List every term that is defined in the glossary of the text about Nodal Exchange and futures trading, giving only the terms and keeping them in their original order.

» **DOCUMENT EXCERPT**
◇ ◇ ◇ ◇ ◇

General Data Flow for Futures Exchanges
If you aren’t already familiar with the general plumbing for exchange futures trading, be sure to read the top section of this previous post before you get started.
Glossary for Nodal Trades
Over the Counter (OTC) – Direct trading between two parties. Could be executed via a broker.
Clearinghouse – Risk shock absorber for the market in case participants have financial stress
Counterparty – Each participant in a trade is known as a party on the trade. Counterparty usually means the other party in a trade.
Hedge – Protection against financial loss. In this context, simply swapping a floating price for a fixed price to manage price uncertainty.
Basis Risk – Risk due to difference in price between the thing being hedged and the thing used to hedge
Block Trades – Privately negotiated futures/options transactions greater than a minimum volume threshold such that they can be executed outside the exchange. Highly regulated and scrutinized type of trade.
History of Nodal Exchange
Futures exchanges exist so companies can manage risk. The fluctuating prices which companies will be exposed to in the future can be hedged today.
Nodal is a futures exchange specializing in power, natural gas, and environmental credits. The story of Nodal’s growth gives insights into the various components of a futures exchange and clearinghouse
The North American power grid has different prices at different locations (a.k.a. Locational Marginal Pricing). More populated locations gain the most interest from the market and thus have “high liquidity”. High liquidity generally makes hedging prices easier. A utility company in a small town, on the other hand, is exposed to prices which have low liquidity, or less buyers and sellers.

◇ ◇ ◇ ◇ ◇

» **RECORDS SHOWN**

Relaxed structures: I41/amd Sn(101) on Im-3m Ra(110)

2 cells of Sn(101) on 2 of Ra(110), with [11-1] along [1-1-1]; the film is strained by +2.4% and −3.9% in the plane and +1.3% along its normal. The learned potential PET-MAD placed the film on the substrate, for up to three pairs of terminations. DFT then relaxed up to 6 Å on each side of the interface, with the rest of the substrate held and the rest of the film rigid, and the same atoms of each slab alone.

The interface (Ra8Sn20), relaxed in r2SCAN+rVV10:
28
Lattice="4.5007 0 0 1.5002 8.4865 0 0 0 40.32" pbc="T T F"
Ra 1.56 2.118 7.191
Ra 4.561 6.362 7.191
Ra 0 0 11.094
Ra 3 4.243 11.094
Ra 4.433 6.399 14.637
Ra 1.431 2.137 14.783
Ra 3.443 4.31 18.414
Ra 5.34 8.373 18.601
Sn 1.324 2.301 20.322
Sn 3.12 6.751 20.967
Sn 5.377 4.967 21.667
Sn 3.594 1.537 22.031
Sn 3.753 7.825 23.662
Sn 3.202 3.746 23.938
Sn 1.519 6.194 24.768
Sn 1.034 1.822 24.855
Sn 3.647 0.277 26.711
Sn 4.397 4.52 26.711
Sn 2.153 2.731 27.636
Sn 2.903 6.975 27.636
Sn 0.386 1.198 29.51
Sn 1.136 5.441 29.51
Sn 3.395 3.649 30.52
Sn 4.145 7.893 30.52
Sn 1.458 2.038 32.307
Sn 2.208 6.281 32.307
Sn 3.749 0.283 33.244
Sn 4.499 4.527 33.244

The strained slab of I41/amd Sn(101) alone (Sn20), relaxed in r2SCAN+rVV10:
20
Lattice="4.5007 0 0 1.5002 8.4865 0 0 0 25.6" pbc="T T F"
Sn 1.952 2.735 6.664
Sn 2.702 6.979 6.665
Sn 4.234 0.973 7.558
Sn 4.984 5.216 7.558
Sn 3.052 3.618 9.365
Sn 3.802 7.862 9.366
Sn 0.812 1.818 10.411
Sn 1.563 6.061 10.41
Sn 3.55 0.319 12.349
Sn 4.3 4.562 12.349
Sn 2.057 2.774 13.273
Sn 2.807 7.017 13.273
Sn 0.289 1.24 15.147
Sn 1.039 5.484 15.147
Sn 3.298 3.692 16.158
Sn 4.048 7.935 16.158
Sn 1.361 2.08 17.944
Sn 2.112 6.324 17.944
Sn 3.653 0.326 18.882
Sn 4.403 4.569 18.882
Relaxed surfaces of Pt3Re (R-3m)

Miller indices refer to the conventional cell with roughly a = 2.8 Å, c = 27.1 Å. A slab's termination, or an adsorbate's site, needn't be the most stable one. Unless it was free, the lattice is the bulk crystal's, which may come from another functional.

A (0001) slab (Pt3Re), relaxed in RPBE with the first 2 atoms held:
4
Lattice="2.8005 0 0 -1.4003 2.4253 0 0 0 21.3225" pbc="T T F"
Pt 0 0 6.015
Pt 0 1.617 8.404
Re 1.4 0.808 10.55
Pt 0 0 12.799

A (0001) slab with CO added as an adsorbate (COPt12Re4), relaxed in RPBE with the first 8 atoms held:
18
Lattice="5.601 0 0 -2.8005 4.8506 0 0 0 21.3225" pbc="T T F"
Pt 0 0 5.978
Pt 2.801 0 5.978
Pt -1.4 2.425 5.978
Pt 1.4 2.425 5.978
Re 1.4 0.808 8.214
Re 4.201 0.808 8.214
Re 0 3.234 8.214
Re 2.801 3.234 8.214
Pt 0.001 1.612 10.371
Pt 2.802 1.617 10.374
Pt -1.403 4.045 10.371
Pt 1.406 4.046 10.371
Pt 0.002 0 12.726
Pt 2.803 0.033 12.843
Pt 1.431 2.409 12.843
Pt 4.176 2.41 12.844
C 0.002 3.234 14.163
O 0.003 3.234 15.354

A (0001) slab with CO added as an adsorbate (COPt12Re4), relaxed in RPBE with the first 8 atoms held:
18
Lattice="5.601 0 0 -2.8005 4.8506 0 0 0 21.3225" pbc="T T F"
Pt 0 0 5.978
Pt 2.801 0 5.978
Pt -1.4 2.425 5.978
Pt 1.4 2.425 5.978
Re 1.4 0.808 8.214
Re 4.201 0.808 8.214
Re 0 3.234 8.214
Re 2.801 3.234 8.214
Pt 0.008 1.62 10.373
Pt 2.794 1.62 10.374
Pt -1.4 4.041 10.372
Pt 1.401 4.033 10.373
Pt 1.402 2.422 12.72
Pt 2.826 0.011 12.845
Pt 5.579 0.011 12.843
Pt 4.202 2.395 12.844
C -1.397 4.039 14.163
O -1.4 4.04 15.354

A (0001) slab with CO added as an adsorbate (COPt12Re4), relaxed in RPBE with the first 8 atoms held:
18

◇ ◇ ◇ ◇ ◇

» **FINISHED EXERCISE**
- Over the Counter (OTC)
- Clearinghouse
- Counterparty
- Hedge
- Basis Risk
- Block Trades